A dog's nails are used primarily for gripping, and they continuously grow. If they grow too long they will extend beyond the pad of the dog's paw and make a click-click sound against the tile. Over time, this clicking action can damage tiles. Even if a dog's nails are cut short, the hair that grows around a dog's paw can cause the pet to slip on the tile so that it digs in with its nails for extra support, causing even more damage.
Ceramic tiles are probably the safest tiles to use with dogs. Their fire-hardened surfaces are very resistant to light scratches of the kind dogs make, and they look much better than vinyl or laminate options.

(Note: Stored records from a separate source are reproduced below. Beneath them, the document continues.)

Calculations on amorphous Hf oxynitride with 46% N with r2SCAN+rVV10 (remark: a learned potential made the glass) yield a density of 9.77 g/cm³.
With r2SCAN+rVV10, we obtain for amorphous Hf0.84Al0.16O0.92N0.666 (remark: a learned potential made the glass) a density of 9.095 g/cm³, a Young's modulus of 161.972 GPa, a mean coordination of the cations of 5.678, a mean bond length of 2.096 Å and a formation energy of -2.763 eV/atom.
Calculations on amorphous Si58P24Al18 oxide with r2SCAN+rVV10 (remark: a learned potential made the glass) yield a density of 2.326 g/cm³, a Young's modulus of 62.409 GPa, a mean coordination of the cations of 4.030, a mean bond length of 1.622 Å and a formation energy of -2.828 eV/atom.
Calculations on amorphous In17Sb35Se48 with r2SCAN+rVV10 (remark: a learned potential made the glass) yield a density of 5.582 g/cm³, a Young's modulus of 27.685 GPa, a mean coordination of 3.112, a mean bond length of 2.728 Å and a formation energy of -0.263 eV/atom.
With a learned potential, we obtain for amorphous Si0.85Y0.15O1.261N0.443 a density of 2.924 g/cm³, a number density of 74.888 atoms/nm³ and a mean coordination of the cations of 4.324.
Calculations on amorphous Sb25Ge17Si10S48 with a learned potential yield a density of 3.605 g/cm³, a number density of 35.596 atoms/nm³ and a mean coordination of 2.831.
With r2SCAN+rVV10, we obtain for amorphous La0.49Zr0.25Al0.15Hf0.11O1.533N0.098 (remark: a learned potential made the glass) a density of 6.004 g/cm³, a Young's modulus of 94.768 GPa, a mean coordination of the cations of 6.061, a mean bond length of 2.280 Å and a formation energy of -3.519 eV/atom.
With r2SCAN+rVV10, we obtain for amorphous 46.1HfO2·28.3BaO·20.9SiO2·4.7Al2O3 (remark: a learned potential made the glass) a density of 6.244 g/cm³, a Young's modulus of 83.292 GPa, a mean coordination of the cations of 5.860, a mean bond length of 2.258 Å and a formation energy of -3.452 eV/atom.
According to r2SCAN, MnNb11As2Te14 (Pm) has a ρ$_{calc}$ of 7.00 g/cc, a ΔE vs. competing phases of 37 meV/atom, a cohesive energy (E$_{coh}$) of 4.55 eV/atom and a DOS at the Fermi level of 0.45 per eV per atom.
At the revTPSS level, CsRuPtGe2 (I-4m2) shows a ρ$_{calc}$ of 7.75 g/cc and a DOS at the Fermi level of 0.64 per eV per atom.
At the r2SCAN level, Re$_{25}$Co$_{3}$B$_{12}$ (rhenium cobalt boride) (#6) shows a ρ$_{calc}$ of 17.73 g/cc, a ΔE vs. competing phases of 8 meV/atom, a cohesive energy (E$_{coh}$) of 7.17 eV/atom and a DOS at the Fermi level of 0.43 per eV per atom.
According to r2SCAN, Na$_{5}$Nb$_{8}$O$_{16}$ (sodium niobium oxide) (#164) has a ρ$_{calc}$ of 5.18 g/cc, a ΔE vs. competing phases of 92 meV/atom, a cohesive energy (E$_{coh}$) of 6.03 eV/atom and a DOS at the Fermi level of 0.22 per eV per atom.
At the r2SCAN level, LaGeBO$_{5}$ (lanthanum borogermanate) (#144) shows a ρ$_{calc}$ of 5.15 g/cc, a ΔE vs. competing phases of -5 meV/atom and a cohesive energy (E$_{coh}$) of 6.30 eV/atom.
According to r2SCANh, SrLa$_{3}$Al$_{4}$O$_{12}$ (strontium lanthanum aluminum oxide) (#123) has a ρ$_{calc}$ of 6.17 g/cc and a ΔE vs. competing phases of 42 meV/atom.
At the r2SCAN level, Co4IrPt4 (Cmcm) shows a ρ$_{calc}$ of 16.47 g/cc, a ΔE vs. competing phases of 67 meV/atom, a cohesive energy (E$_{coh}$) of 5.47 eV/atom and a DOS at the Fermi level of 0.66 per eV per atom.
At the r2SCAN level, Ta$_{3}$Co$_{4}$Be$_{7}$B (tantalum cobalt beryllium boride) (#225) shows a ρ$_{calc}$ of 9.36 g/cc, a ΔE vs. competing phases of 43 meV/atom, a cohesive energy (E$_{coh}$) of 5.35 eV/atom and a DOS at the Fermi level of 0.31 per eV per atom.
At the r2SCAN level, Li2Ba3Cu2MgGe2SiS12 (P1) shows a ρ$_{calc}$ of 3.50 g/cc, a ΔE vs. competing phases of 46 meV/atom and a cohesive energy (E$_{coh}$) of 4.19 eV/atom.
At the r2SCAN+rVV10 level, NaCu$_{3}$S$_{2}$ (sodium copper sulfide) (#155) (spin polarization neglected) shows a ρ$_{calc}$ of 4.62 g/cc and a cohesive energy (E$_{coh}$) of 3.77 eV/atom.
At the r2SCAN level, Rb2NaCa4CuI12 (C2/m) shows a ρ$_{calc}$ of 3.71 g/cc, a ΔE vs. competing phases of 27 meV/atom and a cohesive energy (E$_{coh}$) of 3.11 eV/atom.
At the r2SCAN level, SrNb4C4 (I4/m) shows a ρ$_{calc}$ of 6.49 g/cc, a cohesive energy (E$_{coh}$) of 6.87 eV/atom and a DOS at the Fermi level of 0.49 per eV per atom.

Computed values

Within RPBE//rev-vdW-DF2, the reaction Co(iPr-amd)2* + H* → Co(iPr-amd)* + HiPr-amd* on Si-terminated CoSi2(111) (HiPr-amd: N,N'-diisopropylacetamidine, iPr-amd: N,N'-diisopropylacetamidinate) (remark: the path may rise further; the barrier may be far too high, as the path may not begin at the reactant's lowest pose; only an estimate, as no saddle converged) is found to have an activation energy relative to the separately adsorbed reactants of 0.73 eV.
ZrMo₂ (I4₁/amd), Hf_Zr, -0.8% (001) epitaxial strain, dopant fraction 1/8 | rev-vdW-DF2 | N(E) within ~0.4 eV of EF 0.618 states/eV per atom
cobalt ferrite (CoFe₂O₄) (Fd-3m) | GGA-PBE | N(E) within ~0.4 eV of EF 0.725 states/eV per atom | near-EF spin polarization -92.22 % | maximum site-projected spin moment 2.222 Bohr magnetons
Au₃Cu (Pm-3m) | LAK | N(E) within ~0.4 eV of EF 0.278 states/eV per atom
Ti₂NbAl₉ (C2/m), Vac_Ti×, 36-site supercell | GGA-PBEsol | N(E) within ~0.4 eV of EF 0.361 states/eV per atom
TaSi₅C₆ (P3m1) | GFN1-xTB (tight binding) | N(E) within ~0.4 eV of EF 0.194 states/eV per atom
cobalt monoaluminide (CoAl) (P4/mmm), Zn_Al, -2% (001) epitaxial strain, dopant fraction 1/16 | GGA-PBE | N(E) within ~0.4 eV of EF 0.422 states/eV per atom
PtPdSi (I-4m2), Vac_Si×, 24-site supercell | GGA-PBEsol | N(E) within ~0.4 eV of EF 0.276 states/eV per atom
Y₂AlSi₂ (C2/m), As_Si, 1 out of 14 | r²SCAN+SOC | N(E) within ~0.4 eV of EF 0.367 states/eV per atom
Mn3P2 (C2/m) | r²SCAN+rVV10 | N(E) within ~0.4 eV of EF 0.615 states/eV per atom | near-EF spin polarization -0.82 % | maximum site-projected spin moment 3.108 Bohr magnetons
NbMoWS₆ (P1) | optB86b-vdW (remark: doubtful) | N(E) within ~0.4 eV of EF 0.323 states/eV per atom
elemental silver (Ag) (Fm-3m) | vdW-DF-cx (remark: doubtful) | N(E) within ~0.4 eV of EF 0.283 states/eV per atom
Zr2Ge2PCl (P4mm), N substituting for P, 1 in 4 | GGA-PBE (remark: doubtful) | N(E) within ~0.4 eV of EF 0.240 states/eV per atom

First-principles data

yuanjiangite (AuSn), ε_[112̄0] = +2%, uniaxial / PET-MAD-S 1.6 (machine-learned potential) / minimum optical phonon frequency ω_min at the Γ point (imaginary modes negative): 41.97 cm⁻¹
rhombohedral ordered Ge₀.₅Si₂.₅C (R3m), +2% equibiaxial strain in (0001) / DFT-PBEsol / density of electronic states g(E) within roughly 0.2 eV on either side of the Fermi level: 0.211 states/eV per atom / average in-plane stress (tensile positive): 0.208 GPa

Simulation summary

At the HSE06 level, CuAlSeTe (space group I2_12_12_1, No. 24) shows a bulk modulus B_0 of 58 GPa. According to rVV10, MoNbSe4 (space group Pmma, No. 51) has a bulk modulus B_0 of 47 GPa.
Computed values

rhombohedral Ba2Sn3O8 [R-3m] by HSE06 -> theoretical energy band gap 3.59 eV
tetragonal Cs2Hg2Cd4Te7 [P4_2nm] by HSE06 -> theoretical energy band gap 1.76 eV
monoclinic Ni2Ir2Cu [C2/m] by r2SCAN+rVV10 -> theoretical energy band gap 0.00 eV
hexagonal W2Se3S [P-6m2] by r2SCAN+rVV10 -> theoretical energy band gap 0.61 eV
cubic Lu4C3 [I-43d] by G0W0 with spin-orbit coupling -> theoretical energy band gap 1.11 eV
hexagonal InBO2 [P-6m2] by HSE06 -> theoretical energy band gap 0.92 eV
monoclinic Cs7LiPb8 [C2/c] by HSE06 -> theoretical energy band gap 0.75 eV
rhombohedral Cu3Ag3Sn4Si6P12 [R3m] by HSE06 -> theoretical energy band gap 0.50 eV
cubic RePtBe4 [F-43m] by HSE06 -> theoretical energy band gap 0.00 eV
hexagonal Ti6O9(BO3)N [P-6] by DD-RSH-CAM -> theoretical energy band gap 3.44 eV
TiTaB2 [P21/m] by r2SCAN -> theoretical energy band gap 0.00 eV
rhombohedral B3O3F3 [R-3c] by HSE06 -> theoretical energy band gap 9.10 eV
YRhTe [F-43m] by HSE06 -> theoretical energy band gap 0.89 eV
orthorhombic Na2HgCl4 [Cmmm] by DD-r2SCANH with spin-orbit coupling -> theoretical energy band gap 5.39 eV
Zn2InAsSe2 [Imm2] by DD-r2SCANH with spin-orbit coupling -> theoretical energy band gap 1.65 eV
monoclinic LiAg3Si2O6 [P2_1] by HSE06 -> theoretical energy band gap 2.67 eV
orthorhombic KBC5 [Pmm2] by HSE06 -> theoretical energy band gap 0.30 eV
orthorhombic BSBr [P2_12_12_1] by r2SCAN+rVV10 -> theoretical energy band gap 2.44 eV
Tl4Si2Te5Se [P21] by HSE06 -> theoretical energy band gap 1.06 eV
tetragonal InGaTe2 [I4/mcm] by HSE06+D3 -> theoretical energy band gap 0.00 eV
Sr3Ca3Pb2O8 [R3m] by HSE06 -> theoretical energy band gap 2.35 eV
monoclinic MgPa2O6 [C2/c] by HSE06 -> theoretical energy band gap 4.68 eV
triclinic Cu3In9Se14 [P1] by HSE06 -> theoretical energy band gap 1.62 eV
LiPdCrO4 [P2/m] by r2SCAN+U -> theoretical energy band gap 1.60 eV
tetragonal CaThV2O8 [I-4] by r2SCAN+U -> theoretical energy band gap 3.40 eV
tetragonal MnCrNbO6 [P4_2nm] by r2SCAN -> theoretical energy band gap 1.09 eV
orthorhombic Li2Ti3Pd2AuInAl2 [Imm2] by HSE06 -> theoretical energy band gap 0.93 eV
rhombohedral PbZrO3 [R3c] by HSE06 -> theoretical energy band gap 4.07 eV
cubic LiZrPdIn [F-43m], start: r²SCAN by GW (G0W0@r2SCAN) -> theoretical energy band gap 0.86 eV
monoclinic AlGeO3 [P2_1/c] by HSE06 -> theoretical energy band gap 6.18 eV
AlC2P [I-42d] by DD-r2SCANH -> theoretical energy band gap 2.49 eV
monoclinic KCaVO4 [P2_1/c] by HSE06 -> theoretical energy band gap 5.64 eV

Simulation summary

RPBE on rescaled rev-vdW-DF2 geometries predicts that Si_Ru in the outermost atomic layer of Ru(0001) (remark: the same calculation in rev-vdW-DF2 missed its lab check on pure metals) has an E_f(Si_Ru) with respect to solid Si and Ru of -1.51 eV and a seg. energy (ref. like site at depth 4.2 Å, negative favors this site) of -1.17 eV.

cubic dinickel orthosilicate [Fd3̄m], Zr_Ni defect, 1 out of 16
functional: DFT (r2SCAN)
cell spin magnetic moment: 28 μB
largest local spin magnetic moment μ_spin: 1.675 μB

orthorhombic Ca₂Ga₂O₅ [Ima2], P_O defect (6-fold site), 1 out of 20
functional: DFT (r2SCAN)
cell spin magnetic moment: 1 μB
largest local spin magnetic moment μ_spin: 0.369 μB

rhombohedral Ga₇AlAs₇Sb [R3m], neutral Ga_As defect (site 5 of 7), 48 atoms per supercell
functional: r²SCAN+rVV10
remark: doubtful: the moment doesn't fit the electron count, so bands are partly filled on this k-mesh
cell spin magnetic moment: 0.750 μB
largest local spin magnetic moment μ_spin: 0.090 μB

monoclinic Ti₃GeO₈ [P2], neutral Va_Ti defect (site 1 of 3), 24 atoms per supercell
functional: r²SCAN+D3(BJ)-ATM
cell spin magnetic moment: 4 μB
largest local spin magnetic moment μ_spin: 0.754 μB

triclinic CuZn₂P₂O₈ [P1̄], Ga_Zn defect, 1 out of 4
functional: DFT-PBEsol
cell spin magnetic moment: 1 μB
largest local spin magnetic moment μ_spin: 0.385 μB

CeSeH [P63/mmc], I substituting for Se, 1 in 8
functional: DFT (r2SCAN)
remark: doubtful: the cell isn't fully relaxed
cell spin magnetic moment: 8.987 μB
largest local spin magnetic moment μ_spin: 1.064 μB

trigonal plutonium(III) oxysulfide [P3̄m1], neutral Va_O defect, 30 atoms per supercell
functional: DFT (r2SCAN)
cell spin magnetic moment: 62 μB
largest local spin magnetic moment μ_spin: 5.118 μB

trigonal Ba₃Y₂MoO₉ [P3̄m1], neutral Y_Ba defect (site 1 of 2), 30 atoms per supercell
functional: DFT-PBEsol
cell spin magnetic moment: 1 μB
largest local spin magnetic moment μ_spin: 0.265 μB

SiBiTe₃, neutral Te_Bi defect in a sheet, 30 atoms per supercell
functional: DFT (r2SCAN)
cell spin magnetic moment: 1 μB
largest local spin magnetic moment μ_spin: 0.395 μB

Fr4ClBr3 [Pm-3m], Te substituting for Br, 1 in 12
functional: r²SCAN+D3(BJ)-ATM
cell spin magnetic moment: 1 μB
largest local spin magnetic moment μ_spin: 0.797 μB

tetragonal AlBN₂ [P4̄m2], neutral Va_N defect (next to 2 Al and 2 B), 32 atoms per supercell
functional: DFT (LDA)
remark: doubtful
cell spin magnetic moment: 0.500 μB
largest local spin magnetic moment μ_spin: 0.045 μB

In4TeSe2S [Pm], Ge substituting for In (site 4 of 8), 1 in 16
functional: optPBE-vdW
remark: doubtful: the moment doesn't fit the electron count, so bands are partly filled on this k-mesh
cell spin magnetic moment: 0.557 μB
largest local spin magnetic moment μ_spin: 0.069 μB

Compound; Space group; Method; net magnetization [μB/atom]
Rh2CoSe4; C2/m, #12; DFT-r2SCAN; 0.0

Most ceramic tiles are glazed, and over time this glaze may become worn or scratched, but the tile itself usually stays unharmed.
Wood tiles, such as cork tiles, tend to suffer the most because of scratching dogs. Cork and bamboo are both soft woods and among the few woods that are made into tiles for flooring. It is inadvisable to choose wood tiles with a dog because of the ease with which they are scratched, even when sealants and protective layers are used.
Stone tiles are usually granite or marble, and are naturally very hard. This does not mean they are immune to scratches by dog nails. Stone tiles can be very absorbent, even when sealed, and if they accidently absorb some type of food the smell can stay in the stone for a long time, attracting a pet's attention. This may also be a cause of scratching damage around absorbent grout.